I am mixed about advocating for following the law, when the law is not the safest option here, I want to do what safe and yes nationally I know the numbers, but it sure as hell does not feel safe when you bike on the roads in a lot of the town.

Educating cyclists on the danger of sidewalk riding is all I can do, I know I have inspired a number of people to get on a bike, ones who may not have done so before, that I call a success.

Educating drivers on why cyclists are where they are and the dangers that make them be where they are, is something I want to do as well. The above quote fits right into the education part of this.

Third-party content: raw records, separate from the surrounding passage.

Simulation summary

- monoclinic Zr2TaTe6 (C2/m, #12): r²SCAN+rVV10 interband ε2 (0.5 eV) 13, interband ε2 (0.75 eV) 18, interband ε2 (1 eV) 18, interband ε2 (1.25 eV) 17, interband ε2 (1.5 eV) 13, interband ε2 (2 eV) 6.1
- orthorhombic Zr3RuB7 (Cmcm, #63): DFT (r2SCAN) interband ε2 (3 eV) 15, interband ε2 (5 eV) 9.9
- ScCo2Al (Pmma): DFT (r2SCAN) interband ε2 (0.5 eV) 76, interband ε2 (0.75 eV) 59, interband ε2 (1 eV) 41, interband ε2 (1.25 eV) 29, interband ε2 (1.5 eV) 26, interband ε2 (2 eV) 23
- orthorhombic Nb5Ag (Cmmm, #65): DFT (r2SCAN) interband ε2 (3 eV) 18, interband ε2 (5 eV) 11
- orthorhombic YRh2Ga5 (Immm, #71): DFT (r2SCAN) interband ε2 (0.5 eV) 60, interband ε2 (0.75 eV) 37, interband ε2 (1 eV) 35, interband ε2 (1.25 eV) 28, interband ε2 (1.5 eV) 24, interband ε2 (2 eV) 18
- orthorhombic Ti3CSb (Cmcm, #63): DFT (r2SCAN) interband ε2 (0.5 eV) 54, interband ε2 (0.75 eV) 43, interband ε2 (1 eV) 32, interband ε2 (1.25 eV) 27, interband ε2 (1.5 eV) 21, interband ε2 (2 eV) 15
- Pd4CuZn5 (P4/mmm): DFT (r2SCAN) interband ε2 (0.5 eV) 66, interband ε2 (0.75 eV) 34, interband ε2 (1 eV) 22, interband ε2 (1.25 eV) 15, interband ε2 (1.5 eV) 11, interband ε2 (2 eV) 7.9
- monoclinic Ba2AlSn3 (Cm, #8): DFT (r2SCAN) interband ε2 (3 eV) 16, interband ε2 (5 eV) 6.5
- cubic Nb6VGa (Pm-3, #200): DFT (r2SCAN) interband ε2 (3 eV) 17, interband ε2 (5 eV) 11
- monoclinic Ca2YScTe4 (P2/m, #10): r²SCAN+rVV10 interband ε2 (0.5 eV) 1.5, interband ε2 (0.75 eV) 1.3, interband ε2 (1 eV) 6.2, interband ε2 (1.25 eV) 4.7, interband ε2 (1.5 eV) 3.3, interband ε2 (2 eV) 1.8
- trigonal Sr2PdAl6 (P-3m1, #164): DFT (r2SCAN) interband ε2 (3 eV) 12, interband ε2 (5 eV) 5.0
- orthorhombic Ba4Ag3Zn (Pmm2, #25): DFT (r2SCAN) interband ε2 (0.5 eV) 46, interband ε2 (0.75 eV) 38, interband ε2 (1 eV) 29, interband ε2 (1.25 eV) 24, interband ε2 (1.5 eV) 15, interband ε2 (2 eV) 6.9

According to r2SCAN meta-GGA, Ag$_{5}$Au$_{5}$Ba$_{2}$ [Pmmm] has a lattice constant a of 4.583 Å, a lattice constant b of 5.740 Å and a lattice constant c of 10.24 Å.

At the DFT (PBEsol) level, the (110) face of Ag$_{2}$SiAs$_{2}$ [I-42d] (film thickness 7.2 Å) shows a surface energy of 0.51 J/m2.

According to TASK, Br substituting for O (4-fold site) in A-La$_{2}$O$_{3}$ (1/27 substitution) has a largest spin moment on one atom of 0.062 μB.

At the r2SCAN meta-GGA level, Bi$_{2}$Sn$_{4}$P [R-3m] shows a lattice constant a of 4.303 Å and a lattice constant c of 37.71 Å.

According to TM, S substituting for C in rock-salt ZrC (1/16 substitution) (remark: doubtful: it includes the strain energy of another functional's geometry) has a substitution energy of -1.37 eV.

According to HSE06 hybrid DFT, Al$_{4}$RuTaTi$_{2}$ [Pmm2] has a density of states within about 0.4 eV of the Fermi level of 0.472 states/eV per atom.

According to DFT (PBEsol), Ga substituting for Sn in Zn2Sn2PSb3 [C2] (1 in 8) has a calculated gap between filled and empty levels of 0.000 eV.

At the vdW-DF3-opt1 level, KTlTe2 [I4/mcm] shows a calculated band gap of 0.00 eV.

According to r2SCAN meta-GGA, Cr substituting for Ti in geikielite (MgTiO3) [R-3] (1 in 8) has a substitution energy of 4.05 eV.

At the PBEsol+SOC level, CoZrHfSi$_{2}$ [I-4m2] shows a magnetic moment of 0.20 μB/atom.

According to r2SCAN meta-GGA, Se-site P (next to 2 Ge, 3 Li and 1 Zr) in Li₂GeZrSe₄ [P2/m] (P doping level: 12.5%) has a calculated gap between filled and empty levels of 0.000 eV.

According to r2SCAN meta-GGA, the (100) face of ZnTl$_{2}$F$_{4}$ [I4/mmm] (film thickness 10.3 Å) has an electron affinity of 2.73 eV.

According to HSE06 hybrid DFT, the (010) face of Au$_{5}$Hf [Cmmm] (film thickness 18.1 Å) has a work function of 4.92 eV.

At the HSE06 hybrid DFT level, a neutral Ag vacancy in Au5Ag4 [I4/mmm] (27-atom cell, Au-rich) (remark: doubtful: it includes the strain energy of another functional's geometry) shows a formation energy of 0.55 eV.

At the r2SCAN meta-GGA level, the (10-10) face of Ag$_{3}$Y$_{3}$Si$_{2}$Ge [P-62m] (film thickness 18.1 Å) shows a surface energy of 1.56 J/m2.

According to r2SCAN meta-GGA, a neutral interstitial H atom in Bi$_{3}$In$_{13}$ [Amm2] (supercell of 32 atoms) (remark: doubtful: it relaxed to a cell whose proportions differ from the given one's by over 8%) has a density of states within about 0.4 eV of the Fermi level of 0.427 states/eV per atom.

According to r2SCAN meta-GGA, a neutral Au-on-Ni antisite in Ga$_{3}$AuNi$_{4}$ [P4/mmm] (supercell of 32 atoms) has a mean outward shift of the defect site's first shell of neighbours of 0.071 Å and a largest shift of a host atom of 0.205 Å.

At the DFT-LDA level, a neutral Mg monovacancy (5-fold site) in Mg$_{3}$BN$_{3}$ [P4/mmm] (supercell of 56 atoms) shows a net spin moment of the cell of 1.925 μB and a largest spin moment on one atom of 0.269 μB.

At the r2SCAN meta-GGA level, a neutral Fe monovacancy in Fe$_{4}$MnW [F-43m] (24-atom host supercell, chemical potentials taken from the elemental phases) shows a formation energy of 1.88 eV.

According to HSE06 hybrid DFT, AgInSnTe4 [I-4] has a calculated widest gap near the Fermi level of 1.376 eV and a calculated gap between filled and empty levels of 1.376 eV.

At the r2SCAN meta-GGA level, the (010) face of Zn$_{2}$CaRb$_{2}$Se$_{4}$ [C2/m] (film thickness 4.1 Å) shows an ionization potential of 4.60 eV.

At the PBEsol+DMFT level, a neutral Ru-on-Ni antisite (next to 11 Ni and 1 Ru) in Ni$_{8}$Ru [I4/mmm] (supercell of 27 atoms) shows a largest lasting moment of a d shell in the paramagnet of 0.443 μB and a largest instantaneous moment of a d shell of 1.592 μB.

At the HSE06 hybrid DFT level, the (110) face of Hf$_{4}$C$_{3}$N [P4/mmm] (film thickness 9.2 Å) shows a calculated band gap of 0.00 eV.

At the DFT (PBEsol) level, Sn substituting for Ti in NiAs-type TiSe (1/18 substitution) shows a density of states within about 0.4 eV of the Fermi level of 0.678 states/eV per atom.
First-principles data

Cs3Cl2Br [P-3m1], (10-10) surface, 12.8 Å film; HSE06; electron affinity (EA) 1.49 eV
GaTa₂C MAX phase, bismuth dopant on a tantalum site (BiTa), site fraction 1/16; r²SCAN+SOC; density of states N(E) averaged over approximately EF ± 0.4 eV 0.344 states/eV per atom
monoclinic CdGePAs [C2], antimony dopant on a germanium site (SbGe), site fraction 1/10; MS-B86bl (remark: doubtful: it includes the strain energy of another functional's geometry); substitutional energy 1.13 eV
tetragonal Rh₂CaGe₂ [P4/nmm], (100)-oriented surface, 8.4 Å thick film; PBEsol; vacuum work function 4.06 eV
hexagonal BaSi₄O₉ [P6̄c2], beryllium dopant on a silicon site (BeSi) (4-fold site), site fraction 1/8; PBEsol; net magnetic moment of the simulation cell (spin only) 1.97 μB; max. atomic spin moment ms 0.435 μB
tetragonal NiRh₄ [I4/m], (110)-oriented surface, 12.5 Å thick film; HSE06 (remark: doubtful: it includes the strain energy of another functional's geometry); surface energy σ 2.65 J m-2
tetragonal PdNb₂Zr₂ [I4/mmm], neutral zirconium-on-palladium antisite (ZrPd), simulation box of 25 atoms; optB88-vdW; density of states N(E) averaged over approximately EF ± 0.4 eV 1.081 states/eV per atom
BaAg5Zn2 [Immm], (010) surface, 11.4 Å film; HSE06; vacuum work function 3.48 eV
MgPt4Ni2Pd2 [Imm2]; PBEsol; formation energy referenced to the I4/mmm phases of MgPt₄Pd₄ and MgPt₄Ni₄ 18.46 meV per atom; Poisson's ratio (Hill) 0.324; longitudinal sound velocity vl (polycrystalline) 4.626 km s⁻¹; polycrystalline transverse sound velocity 2.359 km s⁻¹; θD^el 326.7 K
monoclinic Si₁₁C₃ [Cm], antimony dopant on a silicon site (SbSi) (site 7 of 11), site fraction 1/33; PBEsol; density of states N(E) averaged over approximately EF ± 0.4 eV 0.219 states/eV per atom
triclinic Ga₂In₅P₆As [P1]; r²SCAN; a-axis length 4.102 angstrom; b 7.089 angstrom; c lattice constant 12.36 angstrom
NbWSSe3 [Pmn21]; r²SCAN+D3(BJ); a-axis length 3.356 angstrom; b 5.804 angstrom; c lattice constant 12.74 angstrom
orthorhombic ordered Cd₀.₅Zn₀.₅Se [Pmn2₁], (100)-oriented surface, 8.2 Å thick film; HSE06; ionization energy 6.45 eV
monoclinic ordered InAs₀.₄Sb₀.₆ [C2/m]; r²SCAN; density of states N(E) averaged over approximately EF ± 0.2 eV 0.508 states/eV per atom
Zr4ZnSb [P4/mcc]; PET-MAD-S 1.6 (machine-learned potential); G_Hill 49.97 GPa; Hill-averaged Young's modulus 128.3 GPa; elastic stiffness c11 144.2 GPa; elastic stiffness c12 70.82 GPa; elastic stiffness c13 73.86 GPa; elastic stiffness c33 166.1 GPa
PdNi6 [I4/mmm], Au substituting for Ni (site 2 of 3), 1 in 30; PBEsol; a-axis length 2.541 angstrom; c lattice constant 24.41 angstrom; average bond length at the dopant site (12 nearest neighbors) 2.559 angstrom; per-atom volume change ΔV/V0 1.773 %
monoclinic SnSr₅Se₆ [C2/m], (010)-oriented surface, 13.1 Å thick film; SevenNet-0 (machine-learned potential); surface energy σ 0.53 J m-2
rhombohedral Co₃Y₂Ge [R3̄m], scandium dopant on an yttrium site (ScY), site fraction 1/8; rev-vdW-DF2; density of states N(E) averaged over approximately EF ± 0.4 eV 1.093 states/eV per atom
cubic Zn₇Ru₉Sb₈ [Fm3̄m]; PBEsol; enthalpy of formation -0.18 eV per atom
rhombohedral SrGeF₆ [R3̄m], (112̄0)-oriented surface, 3.6 Å thick film; HSE06; electron affinity (EA) 2.34 eV
rhombohedral Sn₂In₃AgS₈ [R3m], bromine dopant on a sulfur site (BrS) (next to 1 Ag, 2 In and 1 Sn), site fraction 1/16; r²SCAN; a-axis length 7.773 angstrom; c lattice constant 19.84 angstrom; average bond length at the dopant site (4 nearest neighbors) 3.007 angstrom; per-atom volume change ΔV/V0 3.060 %
Ga3BN3P [P3m1], (11-20) surface, 4.8 Å film; HISS; theoretical Eg 2.48 eV
tetragonal ordered Si₀.₅Ge₀.₁Sn₀.₄ [I4̄m2], phosphorus dopant on a silicon site (PSi) (site 3 of 3), site fraction 1/15; r²SCAN+D3(BJ)-ATM; substitutional energy 0.29 eV
monoclinic AuFeSb₄ [P2₁/c], (010)-oriented surface, 9.6 Å thick film; PBEsol; vacuum work function 4.42 eV
monoclinic Nb₄Ta₂Si₅ [C2/c], hafnium dopant on a tantalum site (HfTa), site fraction 1/8; HSE06; density of states N(E) averaged over approximately EF ± 0.4 eV 0.387 states/eV per atom
rhombohedral Ga₄BAs₄Sb [R3m]; HSEsol; theoretical energy gap between occupied and unoccupied states 0.000 eV
monoclinic Ga₂Au₄Y₃ [C2/m], (001)-oriented surface, 7.7 Å thick film; HISS+SOC; theoretical Eg 0.00 eV
hexagonal Ti₃Zr₃GeSi₂ [P6̄2m]; PET-MAD-S 1.6 (machine-learned potential); elastic stiffness c44 84.17 GPa; Poisson's ratio (Hill) 0.257; longitudinal sound velocity vl (polycrystalline) 6.046 km s⁻¹; polycrystalline transverse sound velocity 3.459 km s⁻¹; θD^el 436.9 K
monoclinic Na₄Sr₂SeS₃ [Cm]; SevenNet-0 (machine-learned potential); compression modulus 34 GPa
tetragonal ZnCu₂Au [P4/mmm], indium dopant on a zinc site (InZn), site fraction 1/8; r²SCAN; substitutional energy 0.41 eV
ZnLiCl₃, neutral chlorine vacancy (VCl) (2-fold site) in a sheet, simulation box of 40 atoms; LDA; theoretical largest eigenvalue gap in the neighborhood of the Fermi level 1.891 eV; theoretical energy gap between occupied and unoccupied states 0.471 eV
triclinic GaBa₂AsO [P1̄], neutral gallium self-interstitial (Gaᵢ), 30-atom cell, chemical potentials of the pure elements; PBEsol; E_form 1.31 eV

Somehow I don't think education will make much difference...

For now I will ride like I have since September, maybe it’s the new bike they are honking at and they think it looks nice ;)

[update 4/4/10]
Urban Simplicity over in Buffalo NY also covered this topic briefly in a post yesterday, for more reading you can head over to that wonderful blog. Urban Simplicity

1 comment:

  1. Haven't read your blog in a while, John, but this post was interesting. I'm currently in China, where bikes are obviously a bigger part of the culture. Bike lanes run throughout the city (Shanghai), and the pedestrian-only part of the sidewalks are clearly distinguished by tiled pavers. As a pedestrian, I get extremely po'ed when bicyclists here ride on the sidewalk and not the bike lane, so kudos to you for not being one of those people.

    Another thought: bikes get stolen all the time here; in my group of 16 people, 6 bikes have been swiped within the past 1.5 months. Often, people will steal bikes and sell them to shops. You can see bike shops sawing off the locks all the time. Do you think that, if the US does adopt bikes as part of the culture, they'd face the same problem?